Thumb residents take their geographical anatomy seriously. "Best Pie
in the Entire Thumb," bragged a sign at the Red Rooster restaurant
in Bad Axe, conveniently situated catercorner from a spanking new emergency
med center. "Largest Paid Weekly Circulation in the Thumb," claimed
a wheeler-dealer tabloid out of Lapeer.
En route to the Fingernail we passed the gravel turn-off to the Sanilac
Petroglyphs, a ground-level granite slab pockmarked with miniature crop
circle-style encryptians. This vast immovable object is better protected
than The Night Watch at the Rijksmuseum, housed inside a prison-spec mesh
fence sealed with chain and padlock. To beg entry you must scour Germania
Road for the caretaker's trailer, sign a ledger as he sleeps in front of
the tv, and borrow his key. We resisted, not wishing to limit our time in
Grindstone City, which a former friend had described in near paradisiacal
terms.
"There's these huge grindstones," my former friend had beamed.

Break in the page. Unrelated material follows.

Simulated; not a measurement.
{"formula": "BaIn2PaBr8", "space_group": "P2/m", "property": "band gap", "method": {"name": "HSE06, without phonons or spin–orbit coupling", "program": "dft", "known_error": "We have no test on such magnets, and in our tests on four magnetic dioxides of actinides HSE06 missed the measured gap by 0.3 eV on average."}, "notes": ["The least direct gap is taken within one spin.", "Spin–orbit coupling, which is left out, splits a partly filled f shell, and may change this gap markedly.", "Coordinates of k are in the reciprocal axes of the conventional cell.", "The remaining notes are on the crystal's structure and ground state.", "Few compounds of Pa have been made, so a missing competing phase is likelier than usual.", "A partly filled 5f shell has several states in r²SCAN, and a calculation can end in one that is up to 0.1 eV per atom above the lowest, with another gap and another ranking of the magnetic orders.", "r²SCAN puts the filled 5f levels of protactinium too high and the empty ones too low, so the real gap may be much wider than r²SCAN's, as it was by 1.5 to 2 eV in our tests of three dioxides.", "r²SCAN+rVV10 can choose the wrong magnetic order, or give one to a crystal that really has none."], "caution": "The crystal's structure or ground state is in some doubt; see the notes after the results.", "structure": {"cell": {"a": 7.836, "b": 9.688, "c": 6.025, "beta": 105.68}, "sites": [["Ba", "1a", 0, 0, 0], ["In", "2l", 0.5, 0.2422, 0.5], ["Pa", "1b", 0, 0.5, 0], ["Br", "2m", 0.2451, 0, 0.5214], ["Br", "2n", 0.2123, 0.5, 0.4487], ["Br", "4o", 0.2309, 0.2809, 0.953]], "relaxed_in": "r²SCAN+rVV10", "starting_structure": "a calculated one from the Alexandria database"}, "values": {"band_gap_eV": 2.96, "gap_type": "indirect", "valence_top_at": "zone-boundary point k = (0.5, 0.5, 0)", "conduction_bottom_at": "zone-boundary point k = (0, 0.5, 0.5)", "least_direct_gap_eV": 2.99, "least_direct_gap_at": "zone-boundary point k = (0.5, 0.5, 0)", "band_gap_with_spin_orbit_eV": null}, "ground_state": {"method": "r²SCAN+rVV10", "program": "dft", "energy_above_hull_meV_per_atom": 74, "band_gap_eV": 1.12, "band_gap_with_spin_orbit_eV": 0.89, "magnetic_order": "ferromagnetic", "kind_of_order_is_decided_in_this_method": false}, "notes_on_the_results": {"notes": ["Both edges belong to the majority spin.", "HSE06 with spin–orbit coupling isn't set up here for magnets. The change that the coupling makes in r²SCAN+rVV10 would leave a gap of 2.73 eV, but what it does to this partly filled shell there needn't hold in HSE06.", "The remaining notes are on the crystal's structure and ground state.", "The crystal's relaxation moved far from the starting structure.", "The ground state's moments on protactinium are the spins alone, without the orbital moments that spin–orbit coupling brings. The real moments on protactinium, and their order, may be quite different, or they may vanish.", "The magnetic order is undecided, since the lowest states are too close to rank with confidence."]}, "run_times": {"this_property": ["HSE06 single point with band energies, 2 runs (12 atoms, 20 k-points, bands at 8 k-points, spin-polarised): 7.2 to 7.5 min each on 16 vCPUs (Intel Xeon).", "PBEsol+U single point, 2 runs (12 atoms, 6 k-points, spin-polarised): 10 to 25 s each on 4 vCPUs (Intel Xeon).", "PBEsol+U search for the lowest filling of the orbitals (12 atoms, 6 k-points, spin-polarised, light settings): 55 s on 4 vCPUs (Intel Xeon).", "Together these used 4.0 vCPU-hours."]}}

"People stand them in their yards."
I was hooked. Many northern Michigan towns have staked their identity on
less, such as Mesick, "Mushroom Capital of the World," or Manton,
whose cheery plywood leprechauns and shamrock dabbed business strip feebly
attempt to dazzle folding green from Mackinac Bridge-bound pilgrims. Such
charades pale next to the sullen legitimacy of a village founded in the
shadow of a sprawling, body-and-soul-destroying grindstone fabrication plant,
I surmised.
We arrived at our destination only to discover there was no there there,
as Popeye liked to observe--a dip in the road cradling a few ramshackle
hovels, an RV park with a grindstone logo, but nary a sandstone donut in
sight, not even on the truncated lawn of Joe Mazzoni's Grindstone Bar and
Grill. Cited by my guidebook as an expert in local lore, Joe eyed us as
if we'd already exceeded the house limit when I inquired where the historical
district might be. The barmaid shrugged at the mention of grindstones, like
we were small town idiots awash in NYC asking how to get to Carnegie Hall.

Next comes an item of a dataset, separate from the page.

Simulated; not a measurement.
{"formula": "Ba2As3", "space_group": "P2_1/c", "property": "band gap", "method": {"name": "HSE06, without phonons or spin–orbit coupling, but for the values that name the coupling", "program": "dft", "known_error": "In our tests on 150 semiconductors to which it gave 1 to 4 eV, HSE06 missed the measured gap by 0.3 eV on average, and was up to about 1 eV too narrow in ionic ones."}, "notes": ["HSE06's band edges were sought on its k-mesh, at points where the ground state's bands lie at or near their edges, and where its own levels pointed to a narrower gap. So a place that symmetry doesn't fix is usually taken from those bands, and is only rough.", "Coordinates of k are in the reciprocal axes of the conventional cell."], "caution": "The crystal's structure or ground state is in some doubt; see the notes after the results.", "values": {"band_gap_eV": 1.19, "gap_type": "indirect", "valence_top_at": "zone-boundary point k = (0.5, 0, 0)", "conduction_bottom_at": "near k = (0.17, 0, 0.34)", "least_direct_gap_eV": 1.28, "least_direct_gap_at": "Γ", "band_gap_with_spin_orbit_eV": 1.18}, "structure": {"cell": {"a": 6.57, "b": 12.614, "c": 14.862, "beta": 90.57}, "sites": [["Ba", "4e", 0.043, 0.2302, 0.2325], ["Ba", "4e", 0.2461, 0.6244, 0.01], ["Ba", "4e", 0.2543, 0.124, 0.9862], ["Ba", "4e", 0.4563, 0.5222, 0.239], ["As", "4e", 0.0251, 0.5128, 0.8284], ["As", "4e", 0.1178, 0.5518, 0.6701], ["As", "4e", 0.2387, 0.113, 0.4157], ["As", "4e", 0.266, 0.6358, 0.4248], ["As", "4e", 0.3949, 0.7037, 0.6785], ["As", "4e", 0.481, 0.7369, 0.8392]], "relaxed_in": "r²SCAN+rVV10", "starting_structure": "a guess, made by putting other elements into another crystal's structure, and relaxing or resizing it with learned potentials"}, "ground_state": {"method": "r²SCAN+rVV10", "program": "dft", "energy_above_hull_meV_per_atom": 7, "band_gap_eV": 0.84, "magnetic_order": "none"}, "notes_on_the_results": {"notes": ["The gap with spin–orbit coupling is HSE06's, less the 0.01 eV that the coupling takes from the gap in r²SCAN on this structure.", "The remaining notes are on the crystal's structure and ground state.", "Learned potentials relaxed some other structures of this formula and put them higher, and DFT didn't calculate them, so one may still be lower."]}, "run_times": {"this_property": ["HSE06 single point with band energies (40 atoms, 4 k-points, bands at 8 k-points): 2.3 min on 32 vCPUs (Intel Xeon).", "r²SCAN single point (40 atoms, 8 k-points): 48 s on 4 vCPUs (Intel Xeon).", "r²SCAN single point (40 atoms, 45 k-points): 22 s on 16 vCPUs (Intel Xeon).", "r²SCAN single point with band energies, 3 runs (40 atoms, 20 k-points): from 15 s (bands at 10 k-points) to 98 s (bands at 54 k-points) on 16 vCPUs, summing to 2.6 min.", "r²SCAN+SOC single point with band energies (40 atoms, 16 k-points, with a search for the band edges over many further k-points): 3.6 min on 16 vCPUs (Intel Xeon).", "Together these used 3.1 vCPU-hours.", "Of these, the runs added for a study of the band edges with spin–orbit coupling (methods run: r²SCAN, r²SCAN+SOC) used 1.8 vCPU-hours.", "A calculation may also rest on runs that weren't added for it."]}}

Bolting across the street and knocking at the first door she encountered,
Linda saved the day--if "saved" describes the fate of sharing
a porch swing with a Thumbster widow armed with a huge family album peppered
with faint allusions to the outside world. The rusty rhythm of the swing
began to unhinge me. Excusing myself, I padded around back to find the widow's
newphew seated on a backhoe dislodging grindstones from the garden. It was
impossible to chip at the dirt with my heel anywhere without striking a
stone rim an inch beneath the surface. The village was literally built upon
the bones of its discarded past.
Fleeing the widow's cottage, we headed for open water. Where Point Aux Barques
Road dead-ended into Lake Huron, a lip of sand curled back to bare the massive
teeth of hundreds of grindstones once jettisoned on the verge of being loaded
onto Great Lakes' freighters. The rest of the beach looked normal at first,
strewn with the usual rocky debris. But upon closer scrutiny, the rubble
resolved itself into fragments of shattered grindstones.

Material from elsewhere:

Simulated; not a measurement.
{"formula": "Hf2W3Si4", "space_group": "P2_1/c", "property": "plasma frequency and Fermi velocity", "method": {"name": "r²SCAN", "program": "The DFT code and BoltzTraP2 26.3.1", "known_error": "In our tests on 28 metals, its plasma frequencies missed the measured ones by 13% in the median and were mostly too high, most of all in the magnets Fe and FeSn, at 1.7 and 2.6 times the measured."}, "notes": ["BoltzTraP2 interpolated the bands from 4515 irreducible k-points. The sums over the Fermi surface are at 300 K, without spin–orbit coupling. The plasma frequency is Drude's, unscreened. All electrons are taken to have one mean free path λ, which isn't calculated. Correlations that make electrons heavier are left out."], "caution": "The crystal's structure or ground state is in some doubt; see the notes after the results.", "values": {"plasma_frequency_eV": 3.28, "rms_fermi_velocity_1e5_m_per_s": 3.5, "resistivity_times_mean_free_path_1e-16_ohm_m2": 17.0, "lowest_plasma_frequency_eV": 2.99, "highest_plasma_frequency_eV": 3.53, "resistivity_times_mean_free_path_along_best_axis_1e-16_ohm_m2": 15.3, "resistivity_times_mean_free_path_along_worst_axis_1e-16_ohm_m2": 20.5}, "structure": {"cell": {"a": 6.663, "b": 6.71, "c": 6.554, "beta": 109.17}, "sites": [["Hf", "4e", 0.3094, 0.1681, 0.439], ["W", "2a", 0, 0, 0], ["W", "4e", 0.2572, 0.6622, 0.25], ["Si", "4e", 0.0006, 0.1317, 0.6307], ["Si", "4e", 0.4162, 0.5417, 0.6398]], "relaxed_in": "r²SCAN", "starting_structure": "a calculated one from the Alexandria database"}, "ground_state": {"method": "r²SCAN", "program": "dft", "energy_above_hull_meV_per_atom": 37, "magnetic_order": "none"}, "notes_on_the_results": {"notes": ["The plasma frequency is 3.53 eV at 9° from c, 3.30 along b and 2.99 at 9° from the normal to the bc plane, with a root mean square of 3.28. On their own k-mesh, these sums have 0.52 states per eV and atom at the Fermi level.", "The resistivity times λ is 15.3 × 10⁻¹⁶ Ω m² at 10° from c, 16.1 along b and 20.5 at 10° from the normal to the bc plane, with a harmonic mean of 17.0.", "The remaining notes are on the crystal's structure and ground state.", "Another structure of this formula, one built by analogy with a form of Hf₂Mo₃Si₄, in space group Pnma, lies 20 meV per atom below the crystal."]}, "run_times": {"this_property": ["r²SCAN single point with band energies, 13 runs (18 atoms, 150 k-points): from 28 s (bands at 87 k-points) to 1.8 min (bands at 1,129 k-points) on 16 vCPUs (Intel Xeon), summing to 14 min.", "BoltzTraP2, band interpolation and Boltzmann transport, 4 runs (18 atoms, 9 bands): from 3 s (87 irreducible k-points) to 12 s (1,595 irreducible k-points) on 4 vCPUs (Intel Xeon), summing to 24 s.", "BoltzTraP2, band interpolation and Boltzmann transport (18 atoms, 9 bands, 4,515 irreducible k-points): 45 s on 32 vCPUs (AMD EPYC).", "Together these used 4.2 vCPU-hours."]}}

The thought was marvelous: grindstones slowly grinding one another into
decreasing volumes of matter, from grindstones to boulders, to rocks, to
stones, to gravel, to sand, to the dust which stung my eyes as I squinted
at the oily surface of the lake. Or were the tears that wet my cheeks unleashed
by the poignant discovery that the re-creation of the earth had started
here--in the elemental lime that would nourish stalwart lichens on their
bold climb up the evolutionary ladder toward primate splendor--here at the
crumbling sub-peninsula of the lower peninsula of the peninsular state?
We buzzed back through Bad Axe to the tempo of Kanda Bongo Man's
Zing Zong (Hannibal/Rykodisc cd), which
I hadn't enjoyed on the trip out. Its joyous pulsations clashed with my
destination anticipation, provoking a moire pattern of anxiety. With my
elated departure, the icecaps melted. Did I say joy? Even by the giddy yardstick
of soukous, the Bongo Man sets new standards for sustained delerium.
Unlike fellow Parisiazaireans Loketo, Kanda's smooth hysterics adopt the
form of a colloid rather than a suspension, milk compared to sugar-water,
say. Loketo's Extra Ball on repeated listenings settles into discrete
granules of flashpoint guitar and aerobic-instructor vocals, a textbook
model of nubby overload.
But Zing Zong immerses the listener in a shimmering medium, whose
parts defy separation without the enlistment of a prism or Steve Reich's
keys to the kabbala. "Wallow," for example, is a nebula in motion.
Kanda sets the song spinning with a music-of-the-sphere's melodic turn,
then the watchmaker steps back to watch the organism whir. A few well-placed
chants help maintain momentum, spurring guitarists Nene Tchakou and Dally
to kaleidescopic intricacies. Once warm fusion is achieved, the song snaps
shut.
By the time our car penetrated Saginaw, I'd played Zing Zong's title cut
so many times I could hear it in the hum of the tires on the road, the slap
of the windshield wipers, and the jitter of the styrofoam cooler in the
trunk rebelling against Linda's annodized bucket of Petoskey stones. I popped
in an advance tape of another Rykodisc release I'd been avoiding, Mickey
Hart's Planet Drum.
Not a Dead fan, I'd never been able to crack off a piece of the band's aura
to shore up earlier Hart projects like Dafos or At the Edge.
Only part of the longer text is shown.